The central gate, under the great bell-tower, has long been closed, and we approach the monastery by a sandy lane between the walls and the cliff. Hence we enter the enclosure - a peaceful retreat - with an avenue, and, in the center, a tall church, with the five bulbous cupolas, said to represent Christ and the four Evangelists, in the same way that thirteen are said to represent Christ and the twelve Apostles. All around are little houses with gay gardens of marigolds and dahlias, and bees humming in hedges of spiraea. The famous metropolitan, St. Jonah, lived here as a monk. On the ikonastos of the church is the icon with which St. Sergius blest Dmitri of the Don, when he went forth against the Tartars, and beneath are buried his two warrior monks, who perished in the combat.
To reach the Novo Devichi (the Newly-saved) (sic) Monastery, we follow the road we took to the Sparrow Hills as far as the outskirts of Moscow. Thence a wide street, with shabby houses scattered along it, leads to a sandy dusty plain, whence rise, as from a desert, the battlemented walls and weird lofty gate of the monastery, which was founded in 1524 in commemoration of the capture of Smolensk. The exterior is perhaps the strangest, the interior the prettiest of all the monasteries. Masses of flowers, carefully tended by the multitude of nuns, cluster round the graves, which fill most of the space between the little houses and the church, with its many domes shrouded in a veil of chain work. Little raised paved pathways for winter lead in every direction. Silvery bells chime from the great tower. A myriad birds perch upon the aerial webs of metal w6rk - the hated sparrows, as well as the honored swallows.

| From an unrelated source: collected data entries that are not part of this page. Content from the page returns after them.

Calculated properties

the orthorhombic perovskite scandium aluminate (100) surface (7.8 Å thick layer) was studied in HSE, where its computed Eg^dir equals 4.815 eV. Within SCAN, a two-dimensional crystal of In2SiS2Se (P-1, triclinic) (2 monolayers) is found to have a computed Eg^dir of 1.922 eV. K2Ag2GeSe4 (Fddd, orthorhombic) was studied in r²SCAN, where its computed Eg^dir equals 1.540 eV. ferruccite (sodium tetrafluoroborate) (Cmcm, orthorhombic) was studied in HSE06@PBE, where its computed Eg^dir equals 10.84 eV. A two-dimensional crystal of MoSeTe (P6_3mc, hexagonal) (2 monolayers) was studied in rev-vdW-DF2, where its computed Eg^dir equals 0.781 eV. A (0001) slab of calcium oxide (CaO) (P6_3/mmc, hexagonal) (9.5 Å thick layer) was studied in HISS, where its computed Eg^dir equals 4.887 eV. In the lab, bulk CaO (phase not stated) shows a smallest direct gap of 6.88 eV (2 K, at X). Within r²SCAN, the Ca4InSb (101) surface (P4/mmm, tetragonal) (4.3 Å thick layer) is found to have a computed Eg^dir of 0.419 eV. Within HSE, the (100) surface of AuTlS2 (P4/mbm) (14.8 Å film) is found to have a computed Eg^dir of 1.508 eV. Within sX-LDA, the Pb2HgO2Cl2 (010) surface (C2/m, monoclinic) (5.8 Å thick layer) is found to have a computed Eg^dir of 3.182 eV. the Ge3Se2Te (010) surface (P2_1/m, monoclinic) (6.1 Å thick layer) was studied in HSE, where its computed Eg^dir equals 0.997 eV. Ra2TeF2 (I4/mmm) was studied in HSE12s, where its computed Eg^dir equals 3.306 eV. the Pb2SeTe (010) surface (Pmn2_1, orthorhombic) (12.6 Å thick layer) was studied in HSE (remark: doubtful: the cells may differ in a second way, such as a distortion that only some of them made, so their differences needn't come from the stated change), where its computed Eg^dir equals 1.149 eV. Measurements on bulk PbSe0.5Te0.5 (alloy, Fm-3m) find a band gap of 0.3 eV (300 K, optical gap).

Calculated properties

According to rev-vdW-DF2, interstitially dissolved F in the subsurface region of Al3Sc(111) terminated by Al and Sc (1.1 F atoms/nm², lowest-energy site within 2.15 Å below the surface) has a lowest of the three vibrational frequencies of F (host atoms fixed) of 138 cm-1, a frequency ν of the second stiffest of the three localized F modes with the host held fixed of 209 cm-1 and a wavenumber ν̃ of the highest of three localised fluorine vibrations in a static lattice of 267 cm-1.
Computed values

SrMgAsF in P4/nmm / r²SCAN / principal EFG component Vzz at the F site -0.39 ×10²¹ V/m² / EFG asymmetry parameter η at the F site 0.00
rhombohedral Mg3Sn2 in R-3c / r²SCAN / principal EFG component Vzz at the Mg site 1.26 ×10²¹ V/m² / EFG asymmetry parameter η at the Mg site 0.34 / abs(CQ) for Mg 6.07 MHz / highest-frequency Mg NQR line 1.78 MHz / principal EFG component Vzz at the Sn site 19.8 ×10²¹ V/m² / EFG asymmetry parameter η at the Sn site 0.00
rhombohedral Ba2PPd6Sn in R-3m / r²SCAN / principal EFG component Vzz at the Ba site -1.72 ×10²¹ V/m² / EFG asymmetry parameter η at the Ba site 0.00 / abs(CQ) for Ba 9.81 MHz / highest-frequency Ba NQR line 4.91 MHz / principal EFG component Vzz at the Sn site -21.0 ×10²¹ V/m² / EFG asymmetry parameter η at the Sn site 0.00
La2Pt3Ga4Sn in P-4m2 / r²SCAN / principal EFG component Vzz at the La site 6.55 ×10²¹ V/m² / EFG asymmetry parameter η at the La site 0.54 / abs(CQ) for La 32.6 MHz / highest-frequency La NQR line 6.78 MHz / principal EFG component Vzz at the Sn site -16.6 ×10²¹ V/m² / EFG asymmetry parameter η at the Sn site 0.00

First-principles data

| Crystal | Symmetry | Case | Method | Remark | Magnetic moment per atom [μB per atom] | measured |
|---|---|---|---|---|---|---|
| WVO4 | Cmmm | - | LAK | - | 0.37 | - |
| tetragonal lithium manganese arsenate (LiMnAsO₄) | I4̄ | -1.6% uniaxial strain parallel to [001] | DFT-PBE | - | 0.71 | - |
| orthorhombic CoMnAs₂ | Pmn2₁ | under 8 GPa pressure | LAK | - | 0.99 | - |
| cubic Ca₂NiWO₆ | Fm3̄m | - | WC+U | - | 0.20 | - |
| TiTaNi4 | F-43m | - | rSCAN | - | 0.29 | - |
| tetragonal gadolinium cuprate (Gd₂CuO₄) | I4/mmm | biaxially strained by -1.5% in the (001) plane | DFT-PBE | - | 1.99 | - |
| tetragonal Mn₂GaAl₂Pb | P4mm | lattice parameters set to Mn₂GaAl₂Ge values | DFT-PBE | - | 0.64 | - |
| α-FePO4 | P3121 | - | B3LYP | not the ground state | 0.83 | - |
| L10 FeNi | - | biaxially strained by +1% in the (001) plane | DFT (LDA) | - | 1.55 | unstrained Fe0.5Ni0.5 (alloy, Fm-3m): saturation moment per atom = 1.69 μB (experimental value quoted from Swartzendruber et al.) |
| rhombohedral NiPt | R3̄m | [0001], [112̄0] shear strain component = +4.5% | AM05 | - | 0.47 | unstrained Ni0.5Pt0.5 (alloy, Fm-3m): saturation moment per atom = 0.22 μB (average moment per atom) |
| KBi5V4O18 | Cm | - | DFT (r2SCAN) | - | 0.00 | - |
| tetragonal CrNbF₆ | I4/mmm | (001) biaxial strain, ε_∥ = +4.5%, ε_⊥ = 0 | DFT (r2SCAN) | - | 0.38 | - |
| orthorhombic Mg₂FeOF₄ | Cmcm | - | DFT (r2SCAN) | - | 0.50 | - |
| tetragonal Sr₂LuV₃O₈ | P4mm | - | DFT (r2SCAN) | - | 0.00 | - |
| monoclinic MnFe₂Al₂O₇ | Cc | - | PBE+U | - | 0.00 | - |
| rhombohedral AgCrSeTe | R3m | biaxially strained by -1.5% in the (0001) plane | DFT-PBEsol | - | 0.75 | - |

{"formula": "(043)-oriented WTe5 surface", "sg": "Cmcm", "xc": "r2SCAN+rVV10", "surface energy [J m⁻²]": 0.19}
{"formula": "(100)-oriented Li2BaGeSe4 surface", "sg": "I-42m", "xc": "r2SCAN+rVV10", "surface energy [J m⁻²]": 0.54}
{"formula": "(001)-oriented ZnNiO2 surface", "sg": "P4/mmm", "xc": "r2SCAN+U", "surface energy [J m⁻²]": 0.99}
{"formula": "(100)-oriented Ca7ZrTi8N16 surface", "sg": "P4mm", "xc": "r²SCAN", "surface energy [J m⁻²]": 1.21}
{"formula": "(103)-oriented OsIr2ZnGa2Ge2 surface", "sg": "Pnn2", "xc": "r²SCAN", "remark": "may be polar", "surface energy [J m⁻²]": 1.55}
{"formula": "(021)-oriented WO3 surface", "sg": "Cc", "xc": "r2SCAN+U", "remark": "may be polar", "surface energy [J m⁻²]": 0.74}
{"formula": "(20-1)-oriented InGa3O6 surface", "sg": "Cm", "xc": "r²SCAN", "surface energy [J m⁻²]": 0.99}
{"formula": "(11-1)-oriented AgO surface", "sg": "P2/c", "xc": "r²SCAN", "surface energy [J m⁻²]": 0.65}
{"formula": "(111)-oriented RuP4 surface", "sg": "P2_1/c", "xc": "r²SCAN", "remark": "may be polar", "surface energy [J m⁻²]": 1.43}
{"formula": "MgZnSiO4", "sg": "Pnma", "case": "(201) surface", "xc": "r²SCAN", "surface energy [J m⁻²]": 1.28}
{"formula": "(01-11)-oriented NF3 surface", "sg": "P-3", "xc": "r2SCAN+rVV10", "remark": "perhaps lowered by a distortion", "surface energy [J m⁻²]": 0.06}
{"formula": "(001)-oriented CuAu-ordered CuAlS2 surface", "xc": "r²SCAN", "surface energy [J m⁻²]": 0.48}
{"formula": "PtGe2S2", "sg": "R-3", "case": "(0001) surface", "xc": "r2SCAN+rVV10", "surface energy [J m⁻²]": 0.98}
{"formula": "(30-32)-oriented Cu7Ge2 surface", "sg": "P-62m", "xc": "GGA-PBEsol", "surface energy [J m⁻²]": 1.14}
{"formula": "(0001)-oriented SiC surface", "sg": "P6_3/mmc", "experimental value": "SiC (hexagonal, P63mc): mean surface energy 3 J/m²", "xc": "r²SCAN", "surface energy [J m⁻²]": 2.24}
{"formula": "(10-11)-oriented InSnS2 surface", "sg": "R-3m", "xc": "r2SCAN+rVV10", "remark": "perhaps lowered by a distortion", "surface energy [J m⁻²]": 0.14}
{"formula": "NaIrSe2", "sg": "R-3m", "case": "(10-14) surface", "xc": "r2SCAN+rVV10", "surface energy [J m⁻²]": 0.77}
{"formula": "Hg2Cd2ZnTe5", "sg": "I-4m2", "case": "(100) surface", "xc": "r2SCAN+rVV10", "surface energy [J m⁻²]": 0.33}
{"formula": "(11-20)-oriented KGaAl2SnP4 surface", "sg": "P3m1", "xc": "r2SCAN+rVV10", "surface energy [J m⁻²]": 0.91}
{"formula": "(100)-oriented chalcopyrite CdGeAs2 surface", "sg": "I-42d", "xc": "r²SCAN", "surface energy [J m⁻²]": 0.67}
{"formula": "GaSb3O6", "sg": "P21/c", "case": "(100) surface", "xc": "r2SCAN+rVV10", "surface energy [J m⁻²]": 0.45}
{"formula": "CsSnBi", "sg": "Pnma", "case": "(100) surface", "xc": "r²SCAN", "surface energy [J m⁻²]": 0.16}
{"formula": "tetragonal Mo5Si3", "sg": "I4/mcm", "case": "(310) surface", "xc": "r²SCAN", "surface energy [J m⁻²]": 2.68}
{"formula": "ErLuH2O2", "sg": "P-4m2", "case": "(112) surface", "xc": "r²SCAN", "surface energy [J m⁻²]": 1.21}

There are multitudes of small birds, but it is affirmed that there are no magpies within thirty miles of Moscow. The golden trowel of the metropolitan was once carried off when he was about to lay a foundation stone. The workmen were accused, knouted, and sent to Siberia, and then the bell-ringers discovered that the magpies had carried it off to the top of the belfry, and the birds were curst accordingly.
The abbess of Novo Devichi came and talked to us while we drew among the flowers, gathered nosegays of zinnias, sweet- peas, and scabious for the ladies of our party, and lamented her sorrows in the perversion of a niece, who, after the privilege of being educated in a convent, had declared that she had a vocation for-matrimony!
Catherine II founded an institution here.